Stablecoins aren’t permissionless. Circle, Tether and others can censor addresses at will, so I don’t think your argument applies here.

Also, would prefer if you can comment in a civil tone, else feel free to move off this discussion

There are some permissionless stablecoins (DAI, for example). Shitcoins like USDC/USDT should not be called cryptocurrency (they have more in common with CBDC than a cryptocurrency).

I agree with you on the tone, we should keep things civil. I disagree that we should be looking at circle, tether, etc. as targets of what we want to build. Those things exist because we have a permissionless system and we cannot stop them from existing. Their existence does not imply endorsement.
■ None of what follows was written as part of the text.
Calculated properties

* reaction MoI₄(g) + 4/3 NH₃(g) → Mo(s) + 2/3 N₂(g) + 4 HI(g): RPBE//rev-vdW-DF2 (remark: this method missed its lab check, putting depositions too far uphill) reaction energy without zero-point or thermal corrections 2.20 eV, Δ_rG at 200 °C, p_i = 1 bar for every gas 0.33 eV, Δ_rG at 300 °C, p_i = 1 bar for every gas 0.05 eV, Δ_rG at 400 °C, p_i = 1 bar for every gas -0.24 eV
* reaction RuCl2(CO)3(g) + H2O(g) → Ru(s) + 3 CO(g) + 1/2 O2(g) + 2 HCl(g): rev-vdW-DF2 (remark: this method missed its lab check, putting depositions too far uphill) reaction energy without zero-point or thermal corrections 4.65 eV, Δ_rG at 200 °C, p_i = 1 bar for every gas 2.06 eV, Δ_rG at 300 °C, p_i = 1 bar for every gas 1.59 eV, Δ_rG at 400 °C, p_i = 1 bar for every gas 1.13 eV
* reaction RhCp(CO)2(g) + 1/2 chd(g) → Rh(s) + 1/2 C6H6(g) + CpH(g) + 2 CO(g), chd: 1,3-cyclohexadiene: r2SCAN+rVV10//rev-vdW-DF2 (remark: this method missed its lab check, putting depositions too far uphill) reaction energy without zero-point or thermal corrections 1.40 eV, Δ_rG at 200 °C, p_i = 1 bar for every gas -0.07 eV, Δ_rG at 300 °C, p_i = 1 bar for every gas -0.34 eV, Δ_rG at 400 °C, p_i = 1 bar for every gas -0.61 eV
* reaction Ir(CH2CHCHCH2)Cp(g) + 2 HCHO(g) → Ir(s) + 9/2 C2H2(g) + 2 CO(g) + 3 H2(g): optB88-vdW//rev-vdW-DF2 (remark: this method missed its lab check, putting depositions too far uphill) reaction energy without zero-point or thermal corrections 9.27 eV, Δ_rG at 200 °C, p_i = 1 bar for every gas 3.69 eV, Δ_rG at 300 °C, p_i = 1 bar for every gas 2.71 eV, Δ_rG at 400 °C, p_i = 1 bar for every gas 1.73 eV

Fair point, was probably a strawman to compare permissiveness of stablecoins with a protocol. However, if historical and current events have taught us something, governments can arbitrarily call a protocol a money transmitter regardless of whether it’s a permissionless protocol or not. Fluxe is a permissionless protocol in most aspects, the only thing the compliance operator can impose is the requirement to prove certain assertions without revealing anything else about the transaction. This is no different from a smart contract enforcing a list of bad actors from not being able to interact with it.

I personally am of the opinion that this is a good tradeoff to have while still enjoying most of the properties that blockchains give you and regulatory arbitrage that crypto allows, while adding privacy on top of it.

I suspect you will find a lot of disagreement from the cryptocurrency community on this tradeoff, especially the people who have been involved for a while. The original point cryptocurrencies tried to solve is exactly the problem of oppressive governments freezing and seizing people’s assets. Blockchains gave us a way to have online currency that was resistant to any form of participation censorship.

Any system that implements censorship features on a blockchain (including USDC, USDT, etc.) will get a lot of pushback, as it goes against the core ethos that underlies the entire purpose of blockchains (censorship resistance).